__WHAT IS REQUIRED__
Filter the records below, keeping only lines with the string "structures".
[Start of section]
Relaxed structures: Mg2GdAg

Hydrostatic pressure was applied to Mg2GdAg. The atoms and the lattice relaxed at each pressure.

Mg2GdAg (I4/mmm), spin-polarized, relaxed in vdW-DF2 (VASP):
{"group": "I4/mmm", "cell": {"a": 5.101, "c": 7.25}, "sites": [["Ag", "2b", 0, 0, 0.5], ["Gd", "2a", 0, 0, 0], ["Mg", "4d", 0, 0.5, 0.25]]}

Mg2GdAg (I4/mmm), at 1.5 GPa, spin-polarized, relaxed in PBEsol (our DFT code):
{"group": "I4/mmm", "cell": {"a": 4.89, "c": 6.954}, "sites": [["Ag", "2b", 0, 0, 0.5], ["Gd", "2a", 0, 0, 0], ["Mg", "4d", 0, 0.5, 0.25]]}

Mg2GdAg (I4/mmm), at 1.5 GPa, spin-polarized, relaxed in vdW-DF2 (VASP):
{"group": "I4/mmm", "cell": {"a": 5.044, "c": 7.168}, "sites": [["Ag", "2b", 0, 0, 0.5], ["Gd", "2a", 0, 0, 0], ["Mg", "4d", 0, 0.5, 0.25]]}

Mg2GdAg (I4/mmm), at 1.5 GPa, spin-polarized, relaxed in PBEsol+U (VASP):
{"group": "I4/mmm", "cell": {"a": 4.897, "c": 6.96}, "sites": [["Ag", "2b", 0, 0, 0.5], ["Gd", "2a", 0, 0, 0], ["Mg", "4d", 0, 0.5, 0.25]]}

Mg2GdAg (I4/mmm), at 1.5 GPa, spin-polarized, relaxed in r2SCAN (VASP):
{"group": "I4/mmm", "cell": {"a": 4.916, "c": 7.047}, "sites": [["Ag", "2b", 0, 0, 0.5], ["Gd", "2a", 0, 0, 0], ["Mg", "4d", 0, 0.5, 0.25]]}

Mg2GdAg (I4/mmm), at 1.5 GPa, spin-polarized, relaxed in HSE06 (our DFT code):
{"group": "I4/mmm", "cell": {"a": 4.965, "c": 7.064}, "sites": [["Ag", "2b", 0, 0, 0.5], ["Gd", "2a", 0, 0, 0], ["Mg", "4d", 0, 0.5, 0.25]]}

Mg2GdAg (I4/mmm), at 3 GPa, spin-polarized, relaxed in PBEsol (our DFT code):
{"group": "I4/mmm", "cell": {"a": 4.851, "c": 6.896}, "sites": [["Ag", "2b", 0, 0, 0.5], ["Gd", "2a", 0, 0, 0], ["Mg", "4d", 0, 0.5, 0.25]]}

Mg2GdAg (I4/mmm), at 3 GPa, spin-polarized, relaxed in vdW-DF2 (VASP):
{"group": "I4/mmm", "cell": {"a": 4.994, "c": 7.097}, "sites": [["Ag", "2b", 0, 0, 0.5], ["Gd", "2a", 0, 0, 0], ["Mg", "4d", 0, 0.5, 0.25]]}

Mg2GdAg (I4/mmm), at 3 GPa, spin-polarized, relaxed in PBEsol+U (VASP):
{"group": "I4/mmm", "cell": {"a": 4.858, "c": 6.903}, "sites": [["Ag", "2b", 0, 0, 0.5], ["Gd", "2a", 0, 0, 0], ["Mg", "4d", 0, 0.5, 0.25]]}

Mg2GdAg (I4/mmm), at 3 GPa, spin-polarized, relaxed in r2SCAN (VASP):
{"group": "I4/mmm", "cell": {"a": 4.88, "c": 6.981}, "sites": [["Ag", "2b", 0, 0, 0.5], ["Gd", "2a", 0, 0, 0], ["Mg", "4d", 0, 0.5, 0.25]]}

Mg2GdAg (I4/mmm), at 3 GPa, spin-polarized, relaxed in HSE06 (our DFT code):
{"group": "I4/mmm", "cell": {"a": 4.922, "c": 6.999}, "sites": [["Ag", "2b", 0, 0, 0.5], ["Gd", "2a", 0, 0, 0], ["Mg", "4d", 0, 0.5, 0.25]]}

Mg2GdAg (I4/mmm), at 4.5 GPa, spin-polarized, relaxed in PBEsol (our DFT code):
{"group": "I4/mmm", "cell": {"a": 4.816, "c": 6.844}, "sites": [["Ag", "2b", 0, 0, 0.5], ["Gd", "2a", 0, 0, 0], ["Mg", "4d", 0, 0.5, 0.25]]}

Mg2GdAg (I4/mmm), at 4.5 GPa, spin-polarized, relaxed in vdW-DF2 (VASP):
{"group": "I4/mmm", "cell": {"a": 4.952, "c": 7.034}, "sites": [["Ag", "2b", 0, 0, 0.5], ["Gd", "2a", 0, 0, 0], ["Mg", "4d", 0, 0.5, 0.25]]}

Mg2GdAg (I4/mmm), at 4.5 GPa, spin-polarized, relaxed in PBEsol+U (VASP):
{"group": "I4/mmm", "cell": {"a": 4.823, "c": 6.853}, "sites": [["Ag", "2b", 0, 0, 0.5], ["Gd", "2a", 0, 0, 0], ["Mg", "4d", 0, 0.5, 0.25]]}

Mg2GdAg (I4/mmm), at 4.5 GPa, spin-polarized, relaxed in r2SCAN (VASP):
{"group": "I4/mmm", "cell": {"a": 4.847, "c": 6.923}, "sites": [["Ag", "2b", 0, 0, 0.5], ["Gd", "2a", 0, 0, 0], ["Mg", "4d", 0, 0.5, 0.25]]}

Mg2GdAg (I4/mmm), at 4.5 GPa, spin-polarized, relaxed in HSE06 (our DFT code):
{"group": "I4/mmm", "cell": {"a": 4.884, "c": 6.943}, "sites": [["Ag", "2b", 0, 0, 0.5], ["Gd", "2a", 0, 0, 0], ["Mg", "4d", 0, 0.5, 0.25]]}

Relaxed structures: SiGeO4

Films of SiGeO4 with (100) faces were cut to different thicknesses. Each has the bulk's composition, and bare surfaces. Indices refer to the conventional cell of the ordered crystal (P21). The in-plane lattice was held at the bulk's, and all atoms relaxed.

The (100) surface of SiGeO4 (P21), 4.3 Å film, relaxed in r2SCAN:
12
Lattice="8.3689 0 0 0 5.086 0 0 0 16.2913" pbc="T T F"
O 8.065 0.992 6.92
O 4.772 1.431 7.103
O 2.029 2.399 7.283
Si 0.585 2.017 7.87
Ge 3.624 2.492 7.951
O 3.94 4.162 8.089
O 8.124 3.355 8.202
Ge 7.808 5.024 8.34
Si 4.769 0.414 8.421
O 6.213 0.032 9.008
O 0.588 1 9.188
O 3.881 1.438 9.371

The (100) surface of SiGeO4 (P21), 4.3 Å film, relaxed in PBEsol:
12
Lattice="8.4552 0 0 0 5.0938 0 0 0 16.2913" pbc="T T F"
O 8.164 1.002 6.909
O 4.808 1.43 7.083
O 2.049 2.413 7.296
Si 0.596 2.025 7.883
Ge 3.659 2.488 7.957
O 3.975 4.167 8.081
O 8.203 3.361 8.211
Ge 7.887 5.04 8.335
Si 4.824 0.409 8.409
O 6.277 0.022 8.995
O 0.58 1.004 9.208
O 3.937 1.432 9.382

The (100) surface of SiGeO4 (P21), 13.0 Å film, relaxed in r2SCAN:
36
Lattice="8.3689 0 0 0 5.086 0 0 0 24.9798" pbc="T T F"
O 5.153 1.955 7.061
O 8.267 0.079 7.176
O 2.187 1.464 7.733
Si 0.709 1.156 8.129
Ge 3.888 2.008 8.117
Ge 7.603 4.065 8.349
O 8.185 2.469 8.433
O 3.528 3.587 8.885
O 6.106 4.345 9.044
O 0.432 0.123 9.52
O 4.106 0.995 9.594
Si 4.588 4.553 9.603
O 8.023 3.532 11.232
O 4.725 4.193 11.209
Si 0.489 4.918 11.178
O 2 4.783 11.664
O 8.021 0.921 11.991
Ge 3.586 4.786 12.358
Ge 7.771 2.506 12.622
O 3.836 1.285 12.988
O 6.185 2.509 13.316
O 3.839 3.759 13.748
Si 4.673 2.374 13.801
O 0.54 3.099 13.771
O 8.29 1.211 15.386
Si 0.403 2.739 15.377
O 4.617 2.083 15.46
O 1.921 2.947 15.935
O 7.713 3.705 16.095
O 4 4.822 16.547
Ge 3.418 3.227 16.631
Ge 8.073 0.198 16.863
Si 4.893 1.05 16.851
O 6.371 0.742 17.246
O 4.083 2.127 17.803
O 0.969 0.251 17.919

The (100) surface of SiGeO4 (P21), 13.0 Å film, relaxed in PBEsol:
36
Lattice="8.4552 0 0 0 5.0938 0 0 0 24.9798" pbc="T T F"
O 5.14 1.843 6.976
O 8.363 0.058 7.18
O 2.187 1.47 7.739
Si 0.711 1.15 8.139
Ge 3.922 1.974 8.083
Ge 7.699 4.065 8.379
O 8.231 2.442 8.452
O 3.58 3.576 8.835
O 6.17 4.319 9.029
O 0.432 0.111 9.541
O 4.149 0.98 9.59
Si 4.64 4.539 9.571
O 8.134 3.511 11.238
O 4.778 4.165 11.186
Si 0.509 4.91 11.21
O 2.035 4.788 11.666
O 8.114 0.892 12.043
Ge 3.645 4.805 12.328
Ge 7.872 2.498 12.652
O 3.886 1.317 12.937
O 6.263 2.515 13.314
O 3.906 3.792 13.741
Si 4.737 2.393 13.77
O 0.55 3.138 13.793
O 8.376 1.229 15.39
O 4.66 2.098 15.439
Si 0.412 2.764 15.409
O 1.942 2.984 15.951
O 7.808 3.727 16.145
O 4.004 4.861 16.528
Ge 3.472 3.238 16.601
Si 4.938 1.059 16.841
Ge 8.15 0.235 16.897
O 6.415 0.739 17.241
O 4.135 2.151 17.8
O 0.912 0.366 18.004

Relaxed point defects in Mn3Ga4 (P4/mmm)

Each is one defect in a periodic cell, named by the atoms that it adds and removes. Nearby atoms may have rearranged, and its site needn't be the most stable one. Unless it was free, the lattice is the bulk crystal's, which may come from another functional.

One Mn vacancy (Ga32Mn23, net moment 30.7 μB), relaxed in r2SCAN:
55
Lattice="0 -8.0307 6.6924 -8.0307 0 6.6924 -16.0615 -16.0615 13.3848" pbc="T T T"
Mn -4.015 -4.015 3.346
Ga -2.005 -4.066 4.942
Ga -4.066 -2.005 4.942
Mn -6.052 -6.052 6.583
Mn -4.015 -8.031 6.692
Mn -8.031 -4.015 6.692
Mn -4.015 -4.015 6.692
Ga -8.031 -10.001 8.38
Ga -4.066 -10.035 8.443
Ga -10.001 -8.031 8.38
Ga -6.06 -8.031 8.38
Ga -8.031 -6.06 8.38
Ga -10.035 -4.066 8.443
Mn -12.046 -12.046 10.039
Mn -8.031 -11.955 10.039
Mn -11.955 -8.031 10.039
Mn -8.031 -8.031 10.039
Mn -4.107 -8.031 10.039
Mn -8.031 -4.107 10.039
Ga -10.035 -11.996 11.634
Ga -6.026 -11.996 11.634
Ga -11.996 -10.035 11.634
Ga -11.996 -6.026 11.634
Ga -8.031 -10.001 11.697
Ga -10.001 -8.031 11.697
Ga -6.06 -8.031 11.697
Ga -8.031 -6.06 11.697
Mn -10.01 -14.082 13.275
Mn -14.082 -10.01 13.275
Mn -12.046 -16.061 13.385
Mn -16.061 -12.046 13.385
Mn -12.046 -12.046 13.385
Mn -16.061 -16.061 13.538
Mn -14.082 -14.082 13.495
Mn -10.01 -10.01 13.495
Ga -11.996 -18.066 15.135
Ga -11.996 -14.057 15.135
Ga -18.066 -11.996 15.135
Ga -14.057 -11.996 15.135
Ga -16.061 -18.043 15.324
Ga -18.043 -16.061 15.324
Ga -14.08 -16.061 15.324
Ga -16.061 -14.08 15.324
Ga -16.061 -18.043 18.138
Ga -18.043 -16.061 18.138
Ga -14.08 -16.061 18.138
Ga -16.061 -14.08 18.138
Ga -14.057 -20.127 18.327
Ga -20.127 -14.057 18.327
Mn -16.061 -16.061 19.924
Mn -18.041 -18.041 19.967
Mn -18.041 -22.113 20.187
Mn -22.113 -18.041 20.187
Ga -20.127 -22.088 21.828
Ga -22.088 -20.127 21.828

Relaxed point defects in RbZr2Ir3As2Pd2Al2 (P-3m1)

Each is one defect in a periodic cell, named by the atoms that it adds and removes. Nearby atoms may have rearranged, and its site needn't be the most stable one. Unless it was free, the lattice is the bulk crystal's, which may come from another functional.

One interstitial He atom (Al6As6HeIr9Pd6Rb3Zr6), relaxed in r2SCAN with the lattice free:
37
Lattice="-6.4691 -3.7349 0 6.4691 -3.7349 0 0 0 14.2523" pbc="T T T"
Rb -2.273 -3.667 0.002
Rb 2.273 -3.667 0.002
Rb 0 -0.135 0.002
He 0 -4.98 0.117
Pd -2.153 -6.223 2.622
Pd 2.153 -6.223 2.622
Pd 0 -2.493 2.622
As 0 -4.98 2.92
As -2.156 -1.245 2.877
As 2.156 -1.245 2.877
Zr -2.158 -3.734 4.266
Zr 2.158 -3.734 4.266
Zr 0 -0.002 4.266
Ir 0 -4.98 5.504
Ir -2.156 -1.245 5.493
Ir 2.156 -1.245 5.493
Al -4.312 -2.49 6.204
Al 0 -2.489 6.204
Al 4.312 -2.49 6.204
Ir -2.156 -3.735 7.132
Ir 2.156 -3.735 7.132
Ir 0 0 7.132
Al 0 -4.98 8.07
Al -2.156 -1.245 8.059
Al 2.156 -1.245 8.059
Ir -4.313 -2.49 8.768
Ir 0 -2.49 8.768
Ir 4.313 -2.49 8.768
Zr -2.159 -3.734 9.996
Zr 2.159 -3.734 9.996
Zr 0 -0.003 9.996
As -2.156 -6.224 11.384
As 2.156 -6.224 11.384
As 0 -2.491 11.384
Pd 0 -4.98 11.594
Pd -2.156 -1.245 11.644
Pd 2.156 -1.245 11.644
[End of section]
__SOLUTION FOR THIS EXERCISE__
Relaxed structures: Mg2GdAg
Relaxed structures: SiGeO4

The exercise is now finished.